Problem to solve =>
Set out exactly every line of the entries below, starting at the line that holds "ZrB12 [Fm-3m] by" and stopping after the line that holds "spinel FeV2O4 by".

[Opening Dataset section]

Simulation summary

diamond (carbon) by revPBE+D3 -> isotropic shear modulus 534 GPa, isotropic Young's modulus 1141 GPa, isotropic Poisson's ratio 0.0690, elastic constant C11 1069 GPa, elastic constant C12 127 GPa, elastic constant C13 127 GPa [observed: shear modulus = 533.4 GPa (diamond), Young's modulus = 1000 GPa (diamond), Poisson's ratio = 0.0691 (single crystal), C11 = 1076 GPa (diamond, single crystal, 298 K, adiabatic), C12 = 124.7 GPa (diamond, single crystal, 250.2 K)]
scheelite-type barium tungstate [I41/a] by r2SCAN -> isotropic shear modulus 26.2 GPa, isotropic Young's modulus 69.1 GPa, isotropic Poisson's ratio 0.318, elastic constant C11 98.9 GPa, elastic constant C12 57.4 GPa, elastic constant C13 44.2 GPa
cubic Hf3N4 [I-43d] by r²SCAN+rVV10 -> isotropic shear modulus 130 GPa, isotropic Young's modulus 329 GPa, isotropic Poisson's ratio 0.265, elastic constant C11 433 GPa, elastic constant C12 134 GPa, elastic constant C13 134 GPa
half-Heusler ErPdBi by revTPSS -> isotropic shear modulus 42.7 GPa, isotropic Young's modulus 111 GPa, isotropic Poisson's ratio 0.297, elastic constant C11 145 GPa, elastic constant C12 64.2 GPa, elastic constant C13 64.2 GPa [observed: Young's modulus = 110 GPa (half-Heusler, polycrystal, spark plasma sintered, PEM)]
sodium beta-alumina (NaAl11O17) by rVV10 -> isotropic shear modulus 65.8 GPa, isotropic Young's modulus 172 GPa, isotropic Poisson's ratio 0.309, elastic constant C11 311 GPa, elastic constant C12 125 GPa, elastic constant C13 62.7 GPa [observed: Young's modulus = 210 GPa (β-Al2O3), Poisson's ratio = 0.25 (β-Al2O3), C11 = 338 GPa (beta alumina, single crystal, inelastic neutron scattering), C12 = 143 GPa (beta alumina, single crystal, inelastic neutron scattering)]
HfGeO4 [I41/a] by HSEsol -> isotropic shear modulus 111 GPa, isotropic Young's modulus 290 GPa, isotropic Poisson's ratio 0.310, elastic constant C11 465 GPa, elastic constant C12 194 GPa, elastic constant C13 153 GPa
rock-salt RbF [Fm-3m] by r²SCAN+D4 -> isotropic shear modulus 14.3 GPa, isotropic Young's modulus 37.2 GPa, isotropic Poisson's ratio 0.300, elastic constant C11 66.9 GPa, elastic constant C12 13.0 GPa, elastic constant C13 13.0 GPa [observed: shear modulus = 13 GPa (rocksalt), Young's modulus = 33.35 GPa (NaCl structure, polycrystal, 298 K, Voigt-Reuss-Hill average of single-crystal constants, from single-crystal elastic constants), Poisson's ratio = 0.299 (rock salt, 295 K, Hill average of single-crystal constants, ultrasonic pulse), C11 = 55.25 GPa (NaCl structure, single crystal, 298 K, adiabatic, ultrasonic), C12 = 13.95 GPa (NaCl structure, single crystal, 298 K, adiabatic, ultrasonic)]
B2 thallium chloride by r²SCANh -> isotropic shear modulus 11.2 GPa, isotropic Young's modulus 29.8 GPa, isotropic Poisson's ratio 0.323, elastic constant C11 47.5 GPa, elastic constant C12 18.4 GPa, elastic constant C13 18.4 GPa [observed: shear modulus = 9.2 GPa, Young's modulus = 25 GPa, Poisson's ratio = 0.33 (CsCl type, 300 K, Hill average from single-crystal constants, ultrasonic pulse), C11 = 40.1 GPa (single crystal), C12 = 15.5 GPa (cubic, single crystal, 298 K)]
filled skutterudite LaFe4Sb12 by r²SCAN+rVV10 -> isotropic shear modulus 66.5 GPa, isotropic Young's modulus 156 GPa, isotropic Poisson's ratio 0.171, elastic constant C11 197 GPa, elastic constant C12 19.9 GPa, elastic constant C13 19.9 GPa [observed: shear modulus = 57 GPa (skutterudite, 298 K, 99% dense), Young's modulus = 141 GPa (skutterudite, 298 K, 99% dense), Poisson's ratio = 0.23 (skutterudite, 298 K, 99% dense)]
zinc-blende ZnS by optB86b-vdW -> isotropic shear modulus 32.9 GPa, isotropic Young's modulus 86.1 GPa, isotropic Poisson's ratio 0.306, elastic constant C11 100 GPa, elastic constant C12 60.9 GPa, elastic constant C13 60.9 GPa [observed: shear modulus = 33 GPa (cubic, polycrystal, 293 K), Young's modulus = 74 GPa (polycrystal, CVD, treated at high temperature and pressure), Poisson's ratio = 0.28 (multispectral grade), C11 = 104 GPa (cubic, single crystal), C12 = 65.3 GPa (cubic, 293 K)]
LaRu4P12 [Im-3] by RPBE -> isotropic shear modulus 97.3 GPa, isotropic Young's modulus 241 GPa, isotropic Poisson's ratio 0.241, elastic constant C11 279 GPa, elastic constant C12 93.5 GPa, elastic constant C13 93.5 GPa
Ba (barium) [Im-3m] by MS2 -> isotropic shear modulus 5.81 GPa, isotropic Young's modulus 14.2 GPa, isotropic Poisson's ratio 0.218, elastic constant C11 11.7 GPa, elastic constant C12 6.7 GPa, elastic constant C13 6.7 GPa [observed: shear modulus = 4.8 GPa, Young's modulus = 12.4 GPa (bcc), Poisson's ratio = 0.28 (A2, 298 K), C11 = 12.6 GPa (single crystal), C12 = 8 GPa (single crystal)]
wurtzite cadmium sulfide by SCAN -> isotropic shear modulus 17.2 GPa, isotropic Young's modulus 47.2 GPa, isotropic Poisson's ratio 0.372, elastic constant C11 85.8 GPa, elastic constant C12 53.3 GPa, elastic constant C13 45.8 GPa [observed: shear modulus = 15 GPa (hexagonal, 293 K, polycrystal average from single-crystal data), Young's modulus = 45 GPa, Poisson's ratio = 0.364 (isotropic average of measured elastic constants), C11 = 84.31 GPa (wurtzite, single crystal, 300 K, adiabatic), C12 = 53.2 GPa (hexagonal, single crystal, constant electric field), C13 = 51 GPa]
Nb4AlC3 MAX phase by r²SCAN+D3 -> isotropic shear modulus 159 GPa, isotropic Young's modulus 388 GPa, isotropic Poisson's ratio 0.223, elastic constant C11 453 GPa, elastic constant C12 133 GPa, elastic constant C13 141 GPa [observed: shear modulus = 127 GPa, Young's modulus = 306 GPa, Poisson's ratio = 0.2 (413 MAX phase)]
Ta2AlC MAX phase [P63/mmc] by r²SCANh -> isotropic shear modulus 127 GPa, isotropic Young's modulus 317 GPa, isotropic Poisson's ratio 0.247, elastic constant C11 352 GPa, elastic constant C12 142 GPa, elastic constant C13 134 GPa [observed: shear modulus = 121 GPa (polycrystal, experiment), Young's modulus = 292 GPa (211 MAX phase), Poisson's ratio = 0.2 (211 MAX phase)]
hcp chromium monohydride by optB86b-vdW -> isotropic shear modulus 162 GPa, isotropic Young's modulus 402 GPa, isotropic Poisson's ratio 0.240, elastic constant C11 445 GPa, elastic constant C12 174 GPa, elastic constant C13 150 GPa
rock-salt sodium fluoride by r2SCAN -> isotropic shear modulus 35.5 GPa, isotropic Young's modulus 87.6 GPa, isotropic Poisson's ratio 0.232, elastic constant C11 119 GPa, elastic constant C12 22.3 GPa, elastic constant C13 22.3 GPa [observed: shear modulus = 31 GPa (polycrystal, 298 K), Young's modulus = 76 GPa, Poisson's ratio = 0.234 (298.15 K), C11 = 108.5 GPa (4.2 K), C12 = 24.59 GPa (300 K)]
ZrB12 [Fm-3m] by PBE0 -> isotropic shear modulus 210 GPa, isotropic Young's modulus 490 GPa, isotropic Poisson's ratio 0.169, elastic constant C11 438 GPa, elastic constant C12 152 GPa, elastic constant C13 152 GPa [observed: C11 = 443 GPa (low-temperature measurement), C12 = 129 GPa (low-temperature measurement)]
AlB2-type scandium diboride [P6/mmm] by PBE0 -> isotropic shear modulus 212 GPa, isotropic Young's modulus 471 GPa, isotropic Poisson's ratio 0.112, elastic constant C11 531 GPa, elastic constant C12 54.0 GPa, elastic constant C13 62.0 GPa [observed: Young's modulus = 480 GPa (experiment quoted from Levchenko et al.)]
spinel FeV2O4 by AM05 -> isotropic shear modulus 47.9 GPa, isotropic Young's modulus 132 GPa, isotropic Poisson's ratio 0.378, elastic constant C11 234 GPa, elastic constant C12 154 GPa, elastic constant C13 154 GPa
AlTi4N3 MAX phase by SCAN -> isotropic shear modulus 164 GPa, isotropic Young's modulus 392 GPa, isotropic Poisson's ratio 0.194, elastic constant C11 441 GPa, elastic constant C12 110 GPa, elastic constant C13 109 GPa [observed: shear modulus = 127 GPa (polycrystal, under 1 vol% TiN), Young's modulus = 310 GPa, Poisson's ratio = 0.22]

[Closing Dataset section]
[Opening Dataset section]

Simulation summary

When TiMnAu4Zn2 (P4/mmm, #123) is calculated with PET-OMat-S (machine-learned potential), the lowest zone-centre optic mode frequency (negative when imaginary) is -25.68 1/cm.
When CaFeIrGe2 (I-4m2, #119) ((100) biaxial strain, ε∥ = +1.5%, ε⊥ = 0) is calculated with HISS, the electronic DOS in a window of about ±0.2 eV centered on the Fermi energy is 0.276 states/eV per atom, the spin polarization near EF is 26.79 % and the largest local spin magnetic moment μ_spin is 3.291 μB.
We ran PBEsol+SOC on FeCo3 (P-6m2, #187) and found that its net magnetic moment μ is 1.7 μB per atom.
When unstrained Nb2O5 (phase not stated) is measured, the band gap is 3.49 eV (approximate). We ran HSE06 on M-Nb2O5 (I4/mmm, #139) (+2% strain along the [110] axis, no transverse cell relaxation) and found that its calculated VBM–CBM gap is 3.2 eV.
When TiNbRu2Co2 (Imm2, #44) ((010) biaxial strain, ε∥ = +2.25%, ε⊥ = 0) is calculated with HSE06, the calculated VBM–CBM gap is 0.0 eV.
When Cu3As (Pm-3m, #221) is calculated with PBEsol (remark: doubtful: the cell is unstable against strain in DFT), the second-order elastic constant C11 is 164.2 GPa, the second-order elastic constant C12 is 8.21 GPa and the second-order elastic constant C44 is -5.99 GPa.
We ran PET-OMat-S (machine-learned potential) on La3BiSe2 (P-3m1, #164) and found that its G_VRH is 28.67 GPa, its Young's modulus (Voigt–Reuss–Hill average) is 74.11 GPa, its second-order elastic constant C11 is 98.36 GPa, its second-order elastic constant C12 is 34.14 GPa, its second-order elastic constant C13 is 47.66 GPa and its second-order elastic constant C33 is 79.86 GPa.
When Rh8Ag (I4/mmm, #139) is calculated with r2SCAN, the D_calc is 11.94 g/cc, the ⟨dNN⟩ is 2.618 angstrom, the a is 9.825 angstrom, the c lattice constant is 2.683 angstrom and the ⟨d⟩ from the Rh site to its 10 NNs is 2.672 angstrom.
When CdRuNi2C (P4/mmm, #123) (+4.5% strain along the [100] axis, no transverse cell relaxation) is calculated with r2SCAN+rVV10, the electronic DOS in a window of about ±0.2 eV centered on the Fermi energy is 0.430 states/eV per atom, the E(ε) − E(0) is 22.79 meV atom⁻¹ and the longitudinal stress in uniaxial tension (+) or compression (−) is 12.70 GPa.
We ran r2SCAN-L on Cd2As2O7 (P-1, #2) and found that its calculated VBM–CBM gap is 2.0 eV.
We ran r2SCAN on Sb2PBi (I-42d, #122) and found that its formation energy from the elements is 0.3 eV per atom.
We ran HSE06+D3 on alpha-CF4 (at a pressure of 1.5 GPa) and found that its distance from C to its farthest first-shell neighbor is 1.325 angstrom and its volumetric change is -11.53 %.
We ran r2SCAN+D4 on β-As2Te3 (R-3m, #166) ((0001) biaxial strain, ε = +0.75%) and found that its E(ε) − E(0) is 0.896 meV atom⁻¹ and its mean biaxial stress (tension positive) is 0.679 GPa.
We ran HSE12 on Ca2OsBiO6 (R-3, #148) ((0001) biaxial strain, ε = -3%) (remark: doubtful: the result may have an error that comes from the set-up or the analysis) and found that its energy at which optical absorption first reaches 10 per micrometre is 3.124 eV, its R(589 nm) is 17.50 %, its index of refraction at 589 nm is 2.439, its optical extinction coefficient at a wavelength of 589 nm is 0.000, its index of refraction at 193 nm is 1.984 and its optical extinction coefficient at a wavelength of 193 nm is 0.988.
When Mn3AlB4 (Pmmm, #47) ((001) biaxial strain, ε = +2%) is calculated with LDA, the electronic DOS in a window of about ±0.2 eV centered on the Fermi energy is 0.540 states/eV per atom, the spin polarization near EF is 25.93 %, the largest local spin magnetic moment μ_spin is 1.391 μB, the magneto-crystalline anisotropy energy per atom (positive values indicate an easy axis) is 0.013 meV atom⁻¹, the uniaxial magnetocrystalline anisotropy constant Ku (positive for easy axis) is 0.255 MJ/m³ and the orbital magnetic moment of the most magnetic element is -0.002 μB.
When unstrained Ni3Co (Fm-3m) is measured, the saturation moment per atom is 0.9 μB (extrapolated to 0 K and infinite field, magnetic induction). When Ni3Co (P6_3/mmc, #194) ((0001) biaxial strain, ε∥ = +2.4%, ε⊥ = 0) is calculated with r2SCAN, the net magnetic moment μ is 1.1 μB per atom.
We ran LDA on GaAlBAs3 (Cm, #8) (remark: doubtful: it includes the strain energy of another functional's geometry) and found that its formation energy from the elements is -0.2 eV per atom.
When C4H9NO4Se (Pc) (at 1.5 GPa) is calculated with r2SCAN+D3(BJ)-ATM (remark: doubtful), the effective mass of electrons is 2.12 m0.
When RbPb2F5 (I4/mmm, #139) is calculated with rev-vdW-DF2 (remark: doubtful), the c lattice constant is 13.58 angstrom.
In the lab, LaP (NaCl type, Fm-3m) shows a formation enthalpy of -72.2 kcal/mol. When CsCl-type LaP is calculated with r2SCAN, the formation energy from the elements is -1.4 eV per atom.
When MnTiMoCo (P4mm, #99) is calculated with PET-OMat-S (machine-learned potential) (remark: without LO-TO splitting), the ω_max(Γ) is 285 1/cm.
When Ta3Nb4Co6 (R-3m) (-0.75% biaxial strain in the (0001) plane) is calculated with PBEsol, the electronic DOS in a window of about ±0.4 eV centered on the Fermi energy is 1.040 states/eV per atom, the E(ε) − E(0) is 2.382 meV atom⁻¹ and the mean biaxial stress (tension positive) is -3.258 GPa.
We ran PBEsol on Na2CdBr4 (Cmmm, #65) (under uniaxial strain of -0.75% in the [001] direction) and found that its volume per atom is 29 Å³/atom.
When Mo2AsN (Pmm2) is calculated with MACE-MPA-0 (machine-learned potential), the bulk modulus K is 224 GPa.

[Closing Dataset section]
[Opening Dataset section]

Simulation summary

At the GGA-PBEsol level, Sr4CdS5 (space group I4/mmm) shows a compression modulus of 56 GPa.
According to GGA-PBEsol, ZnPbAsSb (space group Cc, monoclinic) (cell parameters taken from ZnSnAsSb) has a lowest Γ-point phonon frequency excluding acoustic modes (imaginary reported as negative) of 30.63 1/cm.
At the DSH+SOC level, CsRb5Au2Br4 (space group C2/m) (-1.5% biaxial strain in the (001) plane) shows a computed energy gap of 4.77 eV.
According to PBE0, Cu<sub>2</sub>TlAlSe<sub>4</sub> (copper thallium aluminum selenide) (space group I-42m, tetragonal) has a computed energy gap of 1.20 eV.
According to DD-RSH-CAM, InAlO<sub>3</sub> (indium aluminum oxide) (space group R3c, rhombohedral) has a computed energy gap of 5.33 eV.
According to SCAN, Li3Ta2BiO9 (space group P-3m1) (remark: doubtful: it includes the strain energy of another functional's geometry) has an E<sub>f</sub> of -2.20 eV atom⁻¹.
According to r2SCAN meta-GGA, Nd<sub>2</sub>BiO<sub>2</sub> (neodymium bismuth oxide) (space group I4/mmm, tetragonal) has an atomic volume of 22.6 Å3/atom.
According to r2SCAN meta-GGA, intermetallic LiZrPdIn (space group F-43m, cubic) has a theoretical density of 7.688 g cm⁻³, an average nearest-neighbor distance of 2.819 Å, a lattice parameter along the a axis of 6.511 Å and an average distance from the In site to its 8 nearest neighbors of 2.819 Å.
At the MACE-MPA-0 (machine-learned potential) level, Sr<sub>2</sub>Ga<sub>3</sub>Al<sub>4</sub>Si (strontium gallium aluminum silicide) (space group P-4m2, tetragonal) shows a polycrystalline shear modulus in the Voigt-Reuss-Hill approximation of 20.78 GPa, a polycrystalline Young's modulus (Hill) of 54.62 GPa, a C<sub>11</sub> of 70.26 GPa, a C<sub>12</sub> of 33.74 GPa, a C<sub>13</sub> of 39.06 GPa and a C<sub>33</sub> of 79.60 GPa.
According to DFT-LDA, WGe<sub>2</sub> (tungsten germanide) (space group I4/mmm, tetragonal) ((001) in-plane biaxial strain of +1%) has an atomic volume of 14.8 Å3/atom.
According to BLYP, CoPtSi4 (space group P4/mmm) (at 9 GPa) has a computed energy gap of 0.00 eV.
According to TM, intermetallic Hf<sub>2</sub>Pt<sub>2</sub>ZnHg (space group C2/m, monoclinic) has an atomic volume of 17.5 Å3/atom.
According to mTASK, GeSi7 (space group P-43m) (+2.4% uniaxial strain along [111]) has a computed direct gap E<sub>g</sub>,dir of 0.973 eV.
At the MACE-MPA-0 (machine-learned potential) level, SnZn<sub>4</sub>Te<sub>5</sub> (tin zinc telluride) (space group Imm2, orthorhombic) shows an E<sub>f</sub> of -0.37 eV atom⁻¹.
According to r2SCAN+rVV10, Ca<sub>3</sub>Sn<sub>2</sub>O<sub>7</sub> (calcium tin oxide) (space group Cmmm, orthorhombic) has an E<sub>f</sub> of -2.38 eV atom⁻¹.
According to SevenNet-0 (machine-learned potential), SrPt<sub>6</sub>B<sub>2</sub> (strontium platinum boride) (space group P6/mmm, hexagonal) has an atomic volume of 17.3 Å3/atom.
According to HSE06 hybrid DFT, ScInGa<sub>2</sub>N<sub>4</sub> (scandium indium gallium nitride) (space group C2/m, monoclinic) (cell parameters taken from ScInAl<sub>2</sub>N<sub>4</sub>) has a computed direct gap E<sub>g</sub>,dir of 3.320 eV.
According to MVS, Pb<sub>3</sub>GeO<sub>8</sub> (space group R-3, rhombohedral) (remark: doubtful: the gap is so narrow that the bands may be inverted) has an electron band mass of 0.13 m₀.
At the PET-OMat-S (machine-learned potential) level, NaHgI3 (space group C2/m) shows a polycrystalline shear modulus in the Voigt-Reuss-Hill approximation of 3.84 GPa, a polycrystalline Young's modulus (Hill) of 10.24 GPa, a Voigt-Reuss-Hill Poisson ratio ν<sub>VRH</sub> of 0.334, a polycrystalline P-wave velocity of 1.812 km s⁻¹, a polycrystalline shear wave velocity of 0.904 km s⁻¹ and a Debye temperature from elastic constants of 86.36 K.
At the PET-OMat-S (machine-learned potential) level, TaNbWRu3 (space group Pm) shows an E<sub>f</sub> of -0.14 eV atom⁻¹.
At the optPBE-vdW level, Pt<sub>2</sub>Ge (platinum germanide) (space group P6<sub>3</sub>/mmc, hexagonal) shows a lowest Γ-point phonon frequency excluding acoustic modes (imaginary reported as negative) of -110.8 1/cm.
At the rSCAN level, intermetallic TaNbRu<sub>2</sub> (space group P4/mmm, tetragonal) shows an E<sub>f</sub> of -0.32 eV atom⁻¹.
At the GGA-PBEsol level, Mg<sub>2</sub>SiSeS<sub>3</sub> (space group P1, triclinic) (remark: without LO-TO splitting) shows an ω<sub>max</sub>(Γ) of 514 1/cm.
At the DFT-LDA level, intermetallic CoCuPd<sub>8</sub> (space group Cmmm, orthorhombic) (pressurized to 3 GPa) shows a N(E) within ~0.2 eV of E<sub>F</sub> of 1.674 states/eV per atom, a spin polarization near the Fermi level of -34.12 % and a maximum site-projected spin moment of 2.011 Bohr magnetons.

[Closing Dataset section]

The answer =>
ZrB12 [Fm-3m] by PBE0 -> isotropic shear modulus 210 GPa, isotropic Young's modulus 490 GPa, isotropic Poisson's ratio 0.169, elastic constant C11 438 GPa, elastic constant C12 152 GPa, elastic constant C13 152 GPa [observed: C11 = 443 GPa (low-temperature measurement), C12 = 129 GPa (low-temperature measurement)]
AlB2-type scandium diboride [P6/mmm] by PBE0 -> isotropic shear modulus 212 GPa, isotropic Young's modulus 471 GPa, isotropic Poisson's ratio 0.112, elastic constant C11 531 GPa, elastic constant C12 54.0 GPa, elastic constant C13 62.0 GPa [observed: Young's modulus = 480 GPa (experiment quoted from Levchenko et al.)]
spinel FeV2O4 by AM05 -> isotropic shear modulus 47.9 GPa, isotropic Young's modulus 132 GPa, isotropic Poisson's ratio 0.378, elastic constant C11 234 GPa, elastic constant C12 154 GPa, elastic constant C13 154 GPa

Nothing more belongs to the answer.